Monday, March 22, 2010

A rape in the Cave.

On friday two things happened: the cave, and RISD Grad students open studios.

The Cave offers a space I considered more open than the name conotes. Platos cave it was not. Heads bobbed around me obsruring the full effect of immursion and reminding me that it was infact only a simulation. First we wander down a white hall freckled with words the color of easter, and when the remote control snags, we crash through the walls and slip through to the fringes of the game. I occupy this space uncomfortably, aware of the hole in the game, I feel unusually unclothed. It is a momentary feeling, perhaps akin to glancing down to realize your fly is undone before anyone else can call you out. This tiny flush of emotion, tacked itself on to my experience. and lingers as a rupture of the imaginary hermetically sealed world that VR promises. The absolute immersion ruptures like light peering through the virtual window or perhaps, the light that flashes in behind two late movie goers, who sneak into the theater 15 minutes late. I left the cave wondering if a cave of full immersion can actually exist or if it is only a imaginary goal.

That night at RISD’s grad open studios, I encountered a media installation that afforded me new perspective on the cave conundrum. The installation projects silently onto a studio wall, littering it with fragments of Obama’s speech on the war in Pakistan. The fragments, estranged from the rhetoric of the speech jeer and stab the viewer with bias, nationalism, and boarder on totalitarianism. The text is Times new roman that mirror what we read in the newspaper. A cartoon image of a person eating popcorn and watching TV, overlays the streaming text. This piece made me feel more immersed in the piece although countless peopled roved across the projection field shooting shadows on the screen. So what then can account for my opposing feelings of “immersion” in both pieces? They are interestingly inverted. And I wonder what connection these experiences have to the window. To the entrance of light; the permeation of the real.

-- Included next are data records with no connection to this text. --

DFT-HSE06 run on monoclinic HfO2 in P21/c, Tc on Hf's site, net spin 0 μB at charge +3 and 1 μB at charge +2 (remark: such energies were too low in their lab check) finished: vertical emission energy for radiative electron capture at charge state +3 = 4.38 eV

Calculated properties

Rb₂UBr₅ (rubidium uranium bromide) (Pnma, #62) by r2SCAN+U => site moments (U) 2.79 μB
intermetallic V₅Ru₂Rh (I4/mmm, #139) by r²SCAN => site moments (Ru) -0.29 μB, site moments (Rh) 0.30 μB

Formula, Space group, Case, Functional, Computed electronic band gap [eV], measured
ordered Ta0.25Nb0.75S2, "P3m1, No. 156", on the lattice of TaNb3Se8, DFT-PBE, 0.00, -
ferroelectric LiTaO3, "R3c, No. 161", -, DFT-PBEsol, 3.85, band gap 4.8 eV
rutile HfO2, "P42/mnm, No. 136", -, WC, 3.83, HfO2 (amorphous): band gap 5.7 eV (electron energy loss spectroscopy)
Ge1 N4 Si1 Zn2, "P21, No. 4", +3% biaxial strain in the (001) plane, HSE06@PBE, 3.65, -
Lu2 Pb1 Pd2, "P4/mbm, No. 127", -, DFT (LDA), 0.00, -
ordered SnS1.5Se0.5, "P3m1, No. 156", +0.5% biaxial strain in the (0001) plane, r2SCAN+D3(BJ), 0.95, -
Mg1 P2 Si1, "Pna21, No. 33", -, HSE06@PBE, 2.54, "Mg1 P2 Si1 (chalcopyrite, I-42d): band gap 2.34 eV (UV-vis-NIR transmittance)"
As3 B2 Ga1, "Imm2, No. 44", -0.5% biaxial strain in the (001) plane, PW91, 0.49, -
Br6 P1 Tl3, "Fm-3m, No. 225", at 1 GPa, GLLB-SC, 0.88, -
O4 Sc1 Ta1, "P-4m2, No. 115", at 10 GPa, B3LYP, 4.46, -
Hf1 O4 Sn1, "Cmmm, No. 65", on the lattice of HfGeO4, PBE0@PBE, 6.08, -
wurtzite AlSb, "P63mc, No. 186", +0.75% biaxial strain in the (0001) plane, GW (G₀W₀@PBE), 1.59, "unstrained AlSb (zincblende, F-43m): band gap 1.58 eV (300 K)"
stannite Cu2ZnSnSe4, -, +1.5% biaxial strain in the (001) plane, DFT-PBE, 0.00, "unstrained Cu2ZnSnSe4 (kesterite, I-4): band gap 1.0 eV (approximate value)"
Sr2FeBiO6, P4/mmm, on the lattice of Sr2FeNbO6, LAK, 0.00, -
TaS2, -, "sheet, +1.6% biaxial strain in its plane", BLYP, 0.00, -
Cu1 In1 O2, "P63/mmc, No. 194", on the lattice of CuGaO2, HSEsol, 2.35, -
Bi1 Br6 Cs2 Tl1, "Fm-3m, No. 225", "-2.25% biaxial strain in the (001) plane, other dimensions held", HSE06@PBE, 1.90, -
C2 Cr1 Ti1, "R-3m, No. 166", +1.5% biaxial strain in the (11-20) plane, DFT-PBEsol, 0.00, -
Al1 As1 In1 P1, "R3m, No. 160", -, DFT-PBEsol, 0.75, -
Cd1 Mg1 S1 Se1, "Pmm2, No. 25", -2% biaxial strain in the (001) plane, GW (G₀W₀@PBE), 2.77, -
Br1 Cd4 P1 Te2, "Pmm2, No. 25", +0.8% uniaxial strain along [100], HSE03, 0.87, -
Ge2 Ni1 Pt1, "Pmn21, No. 31", -, SCAN, 0.00, -
Bi1 Cl4 K1, -, 2D sheet, HSEsol, 3.58, -
ordered Ta1.5Nb1.5Si2, "Amm2, No. 38", -1.6% biaxial strain in the (001) plane, DFT-PBEsol, 0.00, -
Simulation summary

Compound & Symmetry & Functional & Density of states N(E) averaged over approximately E$_F$ ± 0.4 eV [states/eV per atom] & Spin polarization P close to the Fermi level [%] & Largest atomic spin magnetic moment [μ_B] \\
\hline
trigonal Pt$_3$TiS$_6$Te$_2$ & P3m1 & r2SCAN+D3(BJ) & 0.631 & 8.85 & 0.223 \\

Calculated properties

According to DFT-LDA, tetragonal Al4Ba [#139] (under biaxial strain of +4.5% in the (001) plane) has a lowest optical phonon frequency at Γ (imaginary shown as negative) of 61.59 cm^-1.
At the LAK level, rock-salt TaC [Fm-3m] shows a bulk elastic modulus of 330 GPa. Experiment gives TaC (Fm-3m) a bulk modulus of 283 GPa (rock salt, single crystal, from measured single-crystal elastic constants).
At the MACE-MPA-0 (machine-learned potential) level, Ni2GeSi [P21] (-2.4% biaxial strain in the (001) plane) shows a total energy per atom referenced to zero strain of 7.708 meV atom⁻¹ and a ⟨σ_∥⟩ (tension positive) of -4.152 GPa.
According to DFT (PBE), monoclinic NiMnPd2O4 [#12] (keeping the Pd2CoNiO4 lattice) (remark: doubtful) has a largest local magnetic moment (spin contribution) of 2.697 Bohr magnetons.
According to WC, orthorhombic SnHf2GeO8 [#65] (under biaxial strain of +1.5% in the (010) plane) has a computed band gap E_g of 1.7 eV.
According to DFT-LDA, cubic ordered Ba0.75Ca0.25 [#225] (remark: doubtful) has a mean carrier speed at the Fermi energy of 2.109 10⁵ m/s.
At the rVV10 level, orthorhombic Mo3WSe2Te6 [#44] (shear strain of +2.25% between the [001] and [100] directions) shows a total energy per atom referenced to zero strain of 1.886 meV atom⁻¹ and a shear stress σ_s of 1.059 GPa.
According to DFT (PBEsol), orthorhombic TiSiO4 (titanium orthosilicate) [#65] has a ρ_calc of 4.249 g/cm³, a mean nearest-neighbour (NN) spacing of 1.826 Å, a lattice parameter along the a axis of 6.239 Å, a b-axis lattice constant of 6.294 Å, a c-axis lattice parameter of 2.785 Å and an average distance from the Ti site to its 6 nearest neighbors of 1.939 Å.
At the HSE06@PBE level, orthorhombic YF3 (yttrium(III) fluoride) [#62] (+4.5% (001) biaxial strain, out-of-plane dimension fixed) shows a computed smallest direct gap of 9.338 eV.
According to PET-MAD-S 1.6 (machine-learned potential), KNi2Se2 [I4/mmm] (+1% biaxial strain in the (001) plane) (remark: without LO-TO splitting) has a top zone-centre optical mode of 217 cm^-1.
According to DFT-LDA, trigonal ordered GaP0.5Sb0.5 [#156] (keeping the In2PSb lattice) (remark: without LO-TO splitting) has a top zone-centre optical mode of 269 cm^-1.
According to PET-OMAD-S (machine-learned potential), a sheet of Bi2InSbS6 has an E_f of -0.4 eV per atom.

Calculations on the point defect Sn$_\text{Al}$ in tetragonal Pt$_{3}$Al (space group P4/mbm) (1 out of 8) with r2SCAN yield a substitution energy of 1.65 eV.
Calculations on the point defect S$_\text{As}$ in β-arsenic telluride (space group R$\bar{3}$m) (1 out of 14) with HSE06+D3(BJ) (remark: doubtful: it includes the strain energy of another functional's geometry) yield a substitution energy of 0.83 eV.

First-principles data

- Rh₂CdIn₃ in Fmmm: DFT-HSE06 lowest optical phonon frequency at Γ (imaginary shown as negative) 30.43 cm⁻¹
- V₈Ir in I4/mmm: AM05 N(E) within ~0.2 eV of E_F 1.113 states/eV per atom
- Zn₂SiO₄ in P3̄m1: DFT-r2SCAN (remark: doubtful) lattice thermal conductivity parallel to c (300 K) 3.225 W m⁻¹ K⁻¹
- RuSbAs in Pmn2₁: DFT-PBEsol lowest optical phonon frequency at Γ (imaginary shown as negative) 95.00 cm⁻¹
- ordered MgS₀.₅Te₀.₅ in P3m1, pressure: 2 GPa: DFT-HSE06 calculated band gap E_g 2.45 eV
- Cs₂Li₄BrCl₅ in I4̄2m: DFT-HSE06 calculated band gap E_g 6.63 eV
- Sm₃CoSn in Pm3̄m, with the lattice vectors of La₃CoSn: DFT-PBEsol (remark: doubtful) calculated band gap E_g 0.00 eV
- Ta₅Co in P2/m: DFT-r2SCAN N(E) within ~0.4 eV of E_F 0.733 states/eV per atom, spin polarization near E_F -2.43 %, highest zone-center phonon frequency of the computed cell 203.2 cm⁻¹, largest atomic spin magnetic moment 1.442 Bohr magnetons
- Pd₃In in P6₃/mmc: DFT-r2SCAN N(E) within ~0.2 eV of E_F 0.663 states/eV per atom
- Ag₂Zn in I4/mmm, -1.2% isotropic strain within the (100) plane: DFT-r2SCAN lowest optical phonon frequency at Γ (imaginary shown as negative) 88.96 cm⁻¹
- Ca₂P in Pnnm: DFT-HSE06 volume per atom 32.3 Å3/atom
- Zr₂SSeTe₂ in P3m1, uniaxial strain ∥ [112̄0]: -0.5%: vdW-DF-cx N(E) within ~0.2 eV of E_F 0.230 states/eV per atom
- ordered Sn₀.₉Si₀.₁ in R3m: M06-SX calculated band gap E_g 0.00 eV
- CsAgAsCl₆ in C2: HSE03 volume per atom 34.8 Å3/atom
- LiHg₂TlSeS₃ in Cm: DFT-PBEsol hole effective mass (harmonic mean over directions) 0.158 m_0, modulus of rigidity (Hill average) 13.88 GPa, VRH-averaged elastic modulus E 37.60 GPa, highest zone-center phonon frequency of the computed cell 371.0 cm⁻¹, mixing energy relative to LiHg₂TlS₄ and LiHg₂TlSe₄ in the I4̄2m structure 1.194 meV/atom, Poisson's ratio (Voigt–Reuss–Hill average) 0.354
- CsRb₂Ir₃S₆ in Cm, -2% isotropic strain within the (001) plane: DFT-r2SCAN (remark: without LO-TO splitting) top zone-centre optical mode 375 cm⁻¹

Foucault’s panopticon is constantly transparent, reality pierces through the prisoner, rendering him immobile and conscious of his surveillance. His private place is public, and he submits. But in VR, when reality ruptures the sealed space, it seams ones body is more exposed than that of the prisoner. This makes me wonder if likewise this dichotomy between public/private, surveyed/surveyor, controlled and control. How does Liz canners’s public media displays similarly rupture this dynamic? Or a rape in cyberspace? How does our privacy settings on the internet. What variations can we see in real media objects and text that we have studied?